Guess said she was 11 years old when two servicemen came to her home in Columbus, Ohio to somberly say that her father's B-57E bomber had gone down somewhere over Laos, and they had no further information regarding his whereabouts.
According to the Department of Defense POW/Missing Personnel Office, on December 13, 1968 McGouldrick was on an airstrike mission when his plane collided with another aircraft over Savannakhet Province, Laos. McGouldrick was never seen again, and was listed as missing in action until a post-war military review board amended McGouldrick's status to "presumed killed in action" in July 1978.
Ann Mills-Griffiths, Chairman of the Board of the National League of POW/MIA Families, called last year's identification of Col. McGouldrick's remains "a celebration of the ending of uncertainty."

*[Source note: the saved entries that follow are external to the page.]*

Pmmn CuTe (001) on Pm-3m Sr3SnO (100) | ML-r²SCAN+rVV10 (remark: this method failed a lab check) | work of separation 1.16 J/m²
Fm-3m BaTe (100) on P63/mmc Ta2GaC (0001) | ML-r²SCAN+rVV10 (remark: this method failed a lab check) | work of separation 1.65 J/m²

Neural-network predictions.

perovskite TbVO3 (Pnma, orthorhombic) by ML-r2SCAN+U and HSE06 → electronic permittivity 4.72
Nb2WPa2 (P4/mbm, tetragonal) by ML-DFT (r2SCAN) → bulk modulus 160 GPa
Predictions of a model fitted to DFT:

[ML-r²SCAN with HSE06 band edges] α-FeSi2/AlP(001) interface (remark: this method failed a lab check): Schottky barrier Φn = 0.75 eV
[ML-r²SCAN with HSE06 band edges] NbPt2/α-Ga2O3(0001) interface (remark: this method failed a lab check): Schottky barrier Φn = 0.78 eV
[ML-r²SCAN with HSE06 band edges] Nb3Au2 on β-Ga2O3(001) (remark: this method failed a lab check): Schottky barrier Φn = 0.09 eV
[ML-r²SCAN with HSE06 band edges] VB/ZnSe(001) interface (remark: this method failed a lab check): Schottky barrier Φn = 1.13 eV
[ML-r²SCAN with HSE06 band edges] Zr3Si2/CdZnTe2(110) interface (remark: this method failed a lab check): Schottky barrier Φn = 0.45 eV
[ML-r²SCAN with HSE06 band edges] Ru2Si/GaN(0001) interface (remark: this method failed a lab check): Schottky barrier Φn = 1.17 eV
[ML-r²SCAN with HSE06 band edges] VZn3/α-Ga2O3(0001) interface (remark: this method failed a lab check): Schottky barrier Φn = 1.01 eV
[ML-r²SCAN with HSE06 band edges] MoNi4/In2AsP(001) interface (remark: this method failed a lab check): Schottky barrier Φn = 0.02 eV
[ML-r²SCAN with HSE06 band edges] Ta2B/GaAs(100) interface (remark: this method failed a lab check): Schottky barrier Φn = 0.57 eV
[ML-r²SCAN with HSE06 band edges] YPt3/BAs(110) interface (remark: this method failed a lab check): Schottky barrier Φn = 1.52 eV
[ML-r²SCAN with HSE06 band edges] ZrRu/GaAs(100) interface (remark: this method failed a lab check): Schottky barrier Φn = 0.47 eV
[ML-r²SCAN with HSE06 band edges] Co2P/c-BN(110) interface (remark: this method failed a lab check): Schottky barrier Φn = 3.05 eV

| Compound | Symmetry | Method | Remark | Result |
|---|---|---|---|---|
| Cs3Y(PO4)2 | P21/m, monoclinic | ML-r²SCAN and HSE06 | - | ion-clamped dielectric constant 2.71 |
| β-Al0.5In0.5GaO3/β-Al1.25Ga0.75O3 heterostructure, (001) orientation, at the in-plane lattice constant of β-Al0.25Ga1.75O3 | - | an ML model of a dielectric-dependent hybrid + spin-orbit coupling | this method failed a lab check | conduction-band edge of β-Al1.25Ga0.75O3 above that of β-Al0.5In0.5GaO3 1.17 eV |
| PaPtTe3 | Pbcm, orthorhombic | ML-r²SCAN | - | estimated band gap 0.00 eV |
| Ca2TeSe2 | I4/mmm, tetragonal | ML-HSE06 | - | estimated band gap 0.64 eV |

{"formula": "Ta2Zn2FeGeIr2", "sg": "P-6m2", "xc": "ML-DFT-r2SCAN", "reflectivity at the dip [%]": 46.3}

Estimates, from a fitted model

Columns: ML-estimated coefficient of thermal conductivity [W/(m K)]; ML-estimated formation enthalpy [eV/atom]; ML-estimated volume modulus [GPa]; ML-estimated volume per atom [Å³]
Cd$_{0.2}$F$_{2}$Sr$_{0.8}$: 2.22, -3.84, 75, 15.28
Pd$_{0.9}$In$_{0.1}$: 48.9, -0.20, 180, 15.17
CrSe$_{4}$As: 2.11, -0.34, 29, 22.9
CaTb6O10: 2.18, -3.79, 150, 14.57
As$_{2}$Ca$_{4}$O$_{16}$Ru$_{3}$Sr: 2.54, -2.28, 120, 12.57
Ca$_{5}$Ga$_{2}$Sb$_{6}$: 1.38, -0.85, 44, 28.9
Cs2Zr3Ho2PbS12: 0.78, -1.76, 38, 27.2
Li$_{6}$Sm$_{3}$Dy$_{3}$SnF$_{28}$: 2.12, -3.84, 72, 12.49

compound & symmetry & case & functional & remark & result \\
\hline
amorphous 51.2SnO$_2$–12.5Ga$_2$O$_3$–12.5In$_2$O$_3$–23.8GeO$_2$ (mol%) & - & - & ML-r2SCAN+rVV10 & a learned potential made the glass & Young's modulus 112 GPa \\
film of TiN(001) on Sr-terminated SrSnO$_3$(010) & - & - & ML-r2SCAN+rVV10 with HSE06 band edges & - & electron barrier -0.36 eV \\
CuInGe2P4 & Pc & (010) surface, from the bulk band edges & ML-HSE06 & - & ionization energy 5.26 eV \\
amorphous Sc77Sn17Zr6 oxide & - & - & ML-r2SCAN with HSE06's shift & a learned potential made the glass; this method failed a lab check & predicted Tauc gap 4.81 eV \\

Output of a DFT surrogate for possibly hypothetical materials (not calculations):

Ir6SnAs (iridium tin arsenide) (P4/mmm, #123) | ML-r²SCAN | ρλ along the worst axis 19 ×10⁻¹⁶ Ω m²
Cs2CdBaS2F2 (P4mm, #99) | ML-r²SCAN | maximum shear piezoelectric coefficient d 7 pC/N
BaPd3Sb (Pmm2) | ML-r²SCAN | reflectance at 650 nm 49 %
MgGeN2 (I41/amd, #141), at T = 300 K | ML-r²SCAN | phonon frequency at which cumulative κ_lat reaches 50% of the total 80 cm^-1
Rb3CaMg2F9 (rubidium calcium magnesium fluoride) (P-3m1, #164) | ML-r²SCAN with spin–orbit coupling | VB spin splitting 0.0 meV
Pd2Ca3Sb2As4 (P-3m1, #164) | ML-r²SCAN | volume per atom 24 Å3/atom
Si3Ag6Hg3Te8S4 (C2) | ML-r²SCAN+rVV10 | Debye-averaged speed of sound 1.6 km s⁻¹
EuHBr (P4/nmm, #129) | ML-r²SCAN | constant-volume specific heat capacity at 298 K 0.24 J/(g K)
Mn-Co-Zn compound MnCo6Zn (P4/mmm, #123) | ML-r²SCAN | longitudinal sound velocity v_L 5.6 km s⁻¹
Pt18Sn4VTi2Zr (R3m, #160) | ML-r²SCAN | ΔE_f with SOC -0.6 eV/atom
La16InSnPd4 (C2/m) | ML-r²SCAN | resistivity × MFP along the best axis 26 ×10⁻¹⁶ Ω m²
Ra3S2Se (Immm) | ML-r²SCAN | r²SCAN energy gap without spin-orbit interaction 2.7 eV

The Department of Defense claims that there are still 1,644 soldiers unaccounted for in Vietnam, Cambodia, Laos, and China, but relations between the U.S. and its former Vietnam War adversaries have improved to the point where the recovery of these fallen servicemen is possible. Since 2009, Vietnam has adapted increasingly open policies, offering what Mills-Griffiths describes as an "open invitation to the United States" to excavate former battlegrounds where the remains of American soldiers may be located.

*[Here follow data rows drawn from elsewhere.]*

## Cs<sub>2</sub>BaNb<sub>2</sub>O<sub>7</sub> (Aem2)
ML-hybrid DFT (HSE06) results
electronic contribution to the polarizability: 23.7 Å³ per formula unit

# Estimates from a network trained on simulations for materials that may not exist (not calculations)

compound  functional  remark  unrelaxed work of separation [J/m²]
Rh3Ir on amorphous ZrO2 with 7 O/nm² between them  ML-r2SCAN  a learned potential made the glass  1.93
HfIn on top of a-HfSiO4  ML-r2SCAN  a learned potential made the glass  0.80
crystalline HfAlN2 on top of a-HfSiO4, with 4.5 O/nm² at the interface  ML-r2SCAN  a learned potential made the glass  3.73
crystalline Ta3Pb on top of a-ZrO2  ML-r2SCAN  a learned potential made the glass  2.58
Lu3Ta on top of a-ZrO2, with 2 O/nm² at the interface  ML-r2SCAN  a learned potential made the glass  4.89
AgRe on top of a-HfO2, with 4.5 O/nm² at the interface  ML-r2SCAN  a learned potential made the glass  2.20
PbIr on top of a-Al2O3  ML-r2SCAN  a learned potential made the glass  0.27
crystalline AuTc on amorphous HfO2 with 7 O/nm² between them  ML-r2SCAN  a learned potential made the glass  2.72
crystalline Zr3Hf on amorphous Al2O3 with 7 O/nm² between them  ML-r2SCAN  a learned potential made the glass  2.36
Re3W on top of a-HfO2  ML-r2SCAN  a learned potential made the glass  2.85
crystalline TiVC2 on top of a-HfSiO4, with 7 O/nm² at the interface  ML-r2SCAN  a learned potential made the glass  1.74
Sn3W on amorphous ZrO2  ML-r2SCAN  a learned potential made the glass  0.49
Zr3Sn on top of a-SiO2  ML-r2SCAN  a learned potential made the glass  1.30
crystalline NbAlC2 on top of a-Al2O3  ML-r2SCAN  a learned potential made the glass  2.40
Ti3Pb on top of a-ZrO2  ML-r2SCAN  a learned potential made the glass  2.67
Os3Co on top of a-HfO2  ML-r2SCAN  a learned potential made the glass  2.24
GaNb on top of a-ZrO2  ML-r2SCAN  a learned potential made the glass  1.29
crystalline RuWC2 on amorphous HfO2  ML-r2SCAN  a learned potential made the glass  1.44
largely disordered Tl3Ta on top of a-HfSiO4, with 7 O/nm² at the interface  ML-r2SCAN  a learned potential made the glass  1.69
crystalline TiZr on top of a-HfO2  ML-r2SCAN  a learned potential made the glass  4.22
Co3Sc on top of a-Al2O3, with 2 O/nm² at the interface  ML-r2SCAN  a learned potential made the glass  3.11
crystalline HfWC2 on top of a-SiO2  ML-r2SCAN  a learned potential made the glass  1.08
crystalline IrNb on top of a-ZrO2, with 2 O/nm² at the interface  ML-r2SCAN  a learned potential made the glass  4.20
crystalline magnesium on top of a-SiO2  ML-r2SCAN  a learned potential made the glass  1.26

Properties predicted by machine learning (not calculations):

Within ML-r2SCAN+rVV10, MgLa<sub>2</sub>Sb<sub>2</sub> in P4/mbm is found to have a v<sub>F</sub>,rms of 3.45 ×10⁵ m/s. Within ML-DFT (r2SCAN), WNi9Sn2 in P4/mmm is found to have a v<sub>F</sub>,rms of 2.07 ×10⁵ m/s. Within ML-DFT (r2SCAN), AcTaIr in P4/nmm is found to have a v<sub>F</sub>,rms of 4.62 ×10⁵ m/s. Within ML-DFT (r2SCAN), Ce<sub>2</sub>MgSi<sub>2</sub> in P4/mbm is found to have a v<sub>F</sub>,rms of 1.66 ×10⁵ m/s.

Values estimated by a neural network for known or invented materials (not calculations):

K3HoSi2O7 (R-3c), (0001) surface | ML-r2SCAN | adsorption energy of CO calculated with the r²SCAN functional: -0.55 eV
Ge₂₄P₁₀Se₆₆ glass | ML-r2SCAN+rVV10 (remark: a learned potential made the glass) | density ρ: 3.99 g/cc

Te0.8Sr0.2O1.8 glass / ML-r2SCAN+rVV10 (remark: a learned potential made the glass) / elastic modulus (E) 40 GPa
barium zirconium oxynitride glass (Zr/(Ba+Zr) = 0.35, N/(N+O) = 0.38) / ML-r2SCAN+rVV10 (remark: a learned potential made the glass) / elastic modulus (E) 50 GPa
Te0.63Ge0.3B0.07O1.96 glass / ML-r2SCAN+rVV10 (remark: a learned potential made the glass) / elastic modulus (E) 49 GPa
Zr0.56Ti0.32La0.12O1.94 glass / ML-r2SCAN+rVV10 (remark: a learned potential made the glass) / elastic modulus (E) 125 GPa
Zn0.39Sn0.29Si0.16W0.16O1.77 glass / ML-r2SCAN+rVV10 (remark: a learned potential made the glass) / elastic modulus (E) 85 GPa
H0.53Zn0.47 glass (density 1.854 g/cm³) / ML-r2SCAN+rVV10 (remark: a learned potential made the glass) / elastic modulus (E) 66 GPa
aluminum calcium silicon oxynitride glass (Ca/(Al+Ca+Si) = 0.31, Si/(Al+Ca+Si) = 0.27, N/(N+O) = 0.19) / ML-r2SCAN+rVV10 (remark: a learned potential made the glass) / elastic modulus (E) 108 GPa
amorphous La79B21 oxide / ML-r2SCAN+rVV10 (remark: a learned potential made the glass) / elastic modulus (E) 76 GPa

"I am increasingly pleased with the seriousness with which Vietnam has increased cooperation across the board," Mills-Griffiths said.
During annual talks at the Pentagon last month, an eight-member delegation of senior Vietnam officials also advised the United States that Vietnam would be opening four new sites in southern Vietnam to U.S. investigative teams, where specific incidents of U.S. soldier disappearances are reported to have occurred.
Guess, Col. McGouldrick's daughter, hopes that these investigations will provide more families the closure and relief that, in the case of her family, has been a long time coming.
McGouldrick's wife, Jacquelyn McGouldrick, died in 1980 and was buried in the cemetery at Arlington, eligible because of her husband's sacrifice. Thirty-three years later, her husband now rests at her side.
"Our mother passed away due to, I think, the stresses related to our father's disappearance," said Guess. "We know now that they're together in heaven. We always tease that that was the big secret – We know now that they're together, we just didn't realize for how long they'd been together."